Comedy / black books
Review: Dylan Moran, Colston Hall
“I wasn’t going to mention the H-word,” he says at one point late on in the set, “but let’s just say there were a lot of men who looked like Edwardian cricketers.”
He wasn’t talking about his audience, though he might as well have been.
See, the great paradox of Dylan Moran, an Irish stand-up comedian who insinuated his way into British consciousness with a few TV and film bit-parts and the cult sitcom Black Books, is that he is one of the oldest people in the room.
Many in his audience tonight probably first got to know him because the misadventures of bibulous misanthrope Bernard Black was the first grown-up comedy they were allowed to stay up and watch by their parents. And they love him, they absolutely love him. Even the heckles are protestations of admiration, or attempts to feed him easy lines.
“What’s the number?” yells one punter while Moran is going off on some improvised-sounding riff on sexy women that’s starting to sound like a chatline advert.
“Come see me after the show and I’ll share it with you. Actually, it’s me in a wig …” and he’s off again, ending up muttering something about murdering his customers in the back of his van.
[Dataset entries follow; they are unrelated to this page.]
Calculations on LiFeGe2O6 (C2/c) with r2SCAN+U yield an AFM ordering temperature (T_N) of 17 K, a magnetic transition temperature from mean-field theory (MFT) of 31 K, a Θ_CW of -51 K, a magnon bandwidth W of 4.1 meV, a spin-wave velocity along the fastest direction of 2.0 km/s and a lowest magnon velocity of 0.45 km/s. Measurements on LiFeGe2O6 (P21/c) find a Néel temperature of 20.2 K.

First-principles data

1. gaseous TiCp(NMe2)⁻, quartet, anion of: (cyclopentadienyl)(dimethylamido)titanium: ωB97M-V//ωB97X-D3(BJ) (remark: the doublet is spin-contaminated, so the true gap may differ much; a ground state's spin is unsure; more diffuse functions might bind the anion more) doublet-state electronic energy with respect to the quartet state -0.03 eV
2. hexagonal TaSi₂ (P6₂22), substitutional platinum impurity at the silicon site: r²SCAN + defect scattering theory (remark: not checked against measurements) Δρ0,avg/c in the dilute limit 61.9 μΩ cm per at.%, dρ_0,a/dc (c → 0) 68.3 μΩ cm per at.%, Δρ0,c per at.% in the dilute limit 49.3 μΩ cm per at.%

PbMg(BO3)2 (R-3) by r²SCAN => electronic permittivity by r2SCAN 3.83
YOI (P4/nmm) by r²SCAN => electronic permittivity by r2SCAN 4.38
calcium vanadium oxide (CaV2O6) (C2/m) by r²SCAN => electronic permittivity by r2SCAN 3.74
thallium bismuth chloride (TlBiCl6) (C2/m) by r²SCAN => electronic permittivity by r2SCAN 4.74
BiPO4 (I41/a) by r²SCAN => electronic permittivity by r2SCAN 4.54
CdI2-type MgI2 (P-3m1) by r²SCAN => electronic permittivity by r2SCAN 3.95
Rb2P2S6 (Immm) by r²SCAN => electronic permittivity by r2SCAN 3.86
sodium hafnium bromide (Na2HfBr6) (R-3) by r²SCAN => electronic permittivity by r2SCAN 3.27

crystal & space group & system & functional & remark & lowest Γ-point phonon frequency excluding acoustic modes (imaginary reported as negative) [cm⁻¹] \\
\hline
A7 Sb & - & - & r2SCAN meta-GGA & - & 112.7 \\
HfZr$_{3}$O$_{8}$ & P$\bar{4}$3m & - & DFT (PBEsol) & doubtful & -40.10 \\
Cd$_{2}$SeTe & R3m & - & PET-MAD-S 1.6+D3(BJ) (machine-learned potential) & - & 30.41 \\
WNb & Cmmm & - & BLYP & - & 156.5 \\
GeZrN$_{2}$ & P4/mmm & - & PET-OMat-S (machine-learned potential) & - & -176.8 \\
R8 Si & R-3 & +2% biaxial strain in the (0001) plane & SCC-DFTB (tight binding) & - & 140.4 \\
SnO & - & two-dimensional structure & DFT (PBEsol) & - & 108.5 \\
Pt2Mo-type VNi2 & Immm & +2% uniaxial strain along [100], other dimensions held & MEAM (force field) & doubtful: it relaxed to a cell whose proportions differ from the given one's by over 8% & 208.9 \\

With r²SCAN, we obtain for a (11$\bar{2}$0)-oriented rhombohedral PdRuSi$_4$ surface (R$\bar{3}$m) (film thickness 4.0 Å) a density of states within about 0.2 eV of the Fermi level of 0.267 states/eV per atom.
With PBE, we obtain for a (110) film of ScSe (thickness ~12 Å, Te replacing the outermost Se atoms) a density of states within about 0.2 eV of the Fermi level of 0.595 states/eV per atom.
Calculations on a (001)-oriented orthorhombic PtCo surface (Pmma) (film thickness 18.2 Å) with PBEsol yield a density of states within about 0.2 eV of the Fermi level of 1.115 states/eV per atom, a spin polarisation near the Fermi level of -62.81 % and a largest spin moment on one atom of 1.951 μB.
Calculations on a (010)-oriented orthorhombic FeCo surface (Amm2) (film thickness 4.0 Å) with PBE yield a density of states within about 0.2 eV of the Fermi level of 0.894 states/eV per atom, a spin polarisation near the Fermi level of -59.91 % and a largest spin moment on one atom of 2.784 μB.
With LDA+SOC, we obtain for LaGa2 (P6/mmm) a density of states within about 0.2 eV of the Fermi level of 0.565 states/eV per atom and a mean Fermi velocity of 4.562 10⁵ m/s.
With PBEsol, we obtain for the (100) surface of Si3C2Ge (I-4m2) (9.8 Å film) (remark: doubtful: the k-mesh, or the interpolation on it, may be too coarse) a density of states within about 0.2 eV of the Fermi level of 0.124 states/eV per atom.
Calculations on tistarite (Ti$_2$O$_3$) with PBE (remark: doubtful) yield a density of states within about 0.2 eV of the Fermi level of 0.443 states/eV per atom.
Calculations on a (001)-oriented C54 TiSi$_2$ surface (Fddd) (film thickness 4.3 Å) with LDA yield a density of states within about 0.2 eV of the Fermi level of 0.757 states/eV per atom.
Calculations on a (11$\bar{2}$0)-oriented rhombohedral SnCdAs$_2$ surface (R$\bar{3}$m) (film thickness 6.0 Å) with r²SCAN yield a density of states within about 0.2 eV of the Fermi level of 0.792 states/eV per atom.
Calculations on Cu2HfP2 (P-3m1) with r²SCAN yield a density of states within about 0.2 eV of the Fermi level of 0.104 states/eV per atom.
Calculations on PtNiAl3 (P3m1) with PBE yield a density of states within about 0.2 eV of the Fermi level of 0.215 states/eV per atom, a shear modulus (Hill average) of 77.94 GPa, a Young's modulus (Hill average) of 197.3 GPa, an elastic constant C11 of 229.2 GPa, an elastic constant C12 of 90.69 GPa and an elastic constant C13 of 85.85 GPa.
With PBE+D3, we obtain for a (111)-oriented fcc Cu surface (film thickness 4.2 Å) a density of states within about 0.2 eV of the Fermi level of 0.344 states/eV per atom.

Simulation summary

Q: What does GGA-PBE give for Hf4VC5 (R-3m)?
A: The formation enthalpy is -0.86 eV per atom.

Task: estimate the DFT-LDA result for the Mn-Al compound Mn3Al (I4/mmm, tetragonal).
Answer: DOS within ~0.2 eV of EF 1.113 states/eV per atom, ⟨vF⟩ 2.385 10⁵ m/s, electron spin polarization in an energy window around EF -36.24 % and maximum local spin moment 2.076 Bohr magnetons

Task: estimate the SevenNet-0 (machine-learned potential) result for Be12V (I4/mmm).
Answer: formation enthalpy -0.11 eV per atom

Task: estimate the GGA-PBE result for Cd3GaC (Pm-3m).
Answer: DOS within ~0.2 eV of EF 0.373 states/eV per atom, shear modulus (VRH average) 11.37 GPa, Young's modulus E in the Hill approximation 32.00 GPa, single-crystal elastic constant C11 70.69 GPa, single-crystal elastic constant C12 50.81 GPa and single-crystal elastic constant C44 12.44 GPa

Task: estimate the GGA-PBEsol result for ordered Hf0.75Ti0.25S2 (I-42m, tetragonal) (at 6 GPa).
Answer: dilatation ΔV/V -5.223 %

Q: What does DFT-LDA give for Al2SeS (P-6m2)?
A: The theoretical band gap Eg is 1.11 eV.

Q: What does PET-OMat-S+D3(BJ) (machine-learned potential) give for Ba4CaO5 (I4/mmm) (-0.8% biaxial strain in the (100) plane)?
A: The volume per atom is 20.1 Å³/atom.

Task: estimate the GGA-PBEsol result for TiO (titanium monoxide) (P63/mmc, hexagonal).
Answer: volume per atom 9.4 Å³/atom
In experiments on TiO (Fm-3m), the volume is 9.11 Å³/atom (diffraction).

Task: estimate the DFT-LDA result for ordered Hf0.25Zr0.75Si (Pmma, orthorhombic) (on the lattice of HfTi3Si4).
Answer: mean NN distance 2.626 Å and avg. NN distance at the Zr site (12 neighbors) 2.751 Å

Task: estimate the PET-OMAD-S+D3(BJ) (machine-learned potential) result for indium gallium antimonide (InGa2Sb3) (I-4m2, tetragonal) (+2.4% biaxial strain in the (100) plane, other dimensions held).
Answer: E_strain 11.96 meV per atom and mean in-plane normal stress in the tension-positive convention 2.566 GPa

Q: What does MACE-MPA-0 (machine-learned potential) give for ordered Ga1.5Al0.5O3 (R3, rhombohedral) (-1% biaxial strain in the (0001) plane)?
A: The volume per atom is 9.5 Å³/atom.

Q: What does HSE06@PBE give for ordered MoS0.25Se1.75 (P3m1, trigonal) (+2% biaxial strain in the (0001) plane)?
A: The theoretical band gap Eg is 0.72 eV.

Task: estimate the HSE03 result for a freestanding sheet of HfSe2 (hafnium diselenide) (on the lattice of HfS2).
Answer: theoretical band gap Eg 0.64 eV

Q: What does r²SCAN give for SnSi3C2Ge2 (Cm, monoclinic)?
A: The formation enthalpy is 0.27 eV per atom.

Q: What does GFN1-xTB (tight binding) give for tungsten vanadium sulfide (W3VS8) (Pmm2, orthorhombic) (-0.8% uniaxial strain along [100])?
A: The DOS within ~0.4 eV of EF is 0.377 states/eV per atom, the E_strain is 0.518 meV per atom and the σ (uniaxial, tension positive) is -1.388 GPa.

Q: What does DFT-LDA give for the Mo-Ag compound Mo3Ag (P2/m, monoclinic) (-1.5% uniaxial strain along [100])?
A: The volume per atom is 15.2 Å³/atom.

This darkness is never too far below the surface. The world is a terrible place, and the present political situation holds no promise of salvation. They spent a lot of money on David Cameron but don’t really know what to do with him, while Ed Milliband looks like “a scientific experiment that escaped just as the man in the white coat was turning to give him the really important injection.” Nigel Farage “looks like something out of a 1970s TV sitcom called Where’s My Weasel?”
Much of this touring season’s act, like the last few, is all about the awfulness of middle age. Of how romance settles into marriage, of the arrival of kids to whom you have to explain that Mummy and Daddy love each other and hate each other at the same time. Pets? They’re necessary in order to get kids used to the idea of bereavement.
“There are four ages of man: child, failure, old and dead. That’s it.”
Occasionally there are flashes of Moran turning into the greatest Irish stage comedian of a previous generation, Dave Allen: the same frequent sips from a glass, the same forays into wailing despair at the injustice of it all, delivered in more of a brogue than usual.
But would that be so terrible? For all his mid-life anxieties, he can carry on doing this stuff for decades to come, scattering out clever and surreal one-liners to an audience who will ruefully appreciate all that stuff about marriage, children and pets all the more when they’ve experienced it themselves.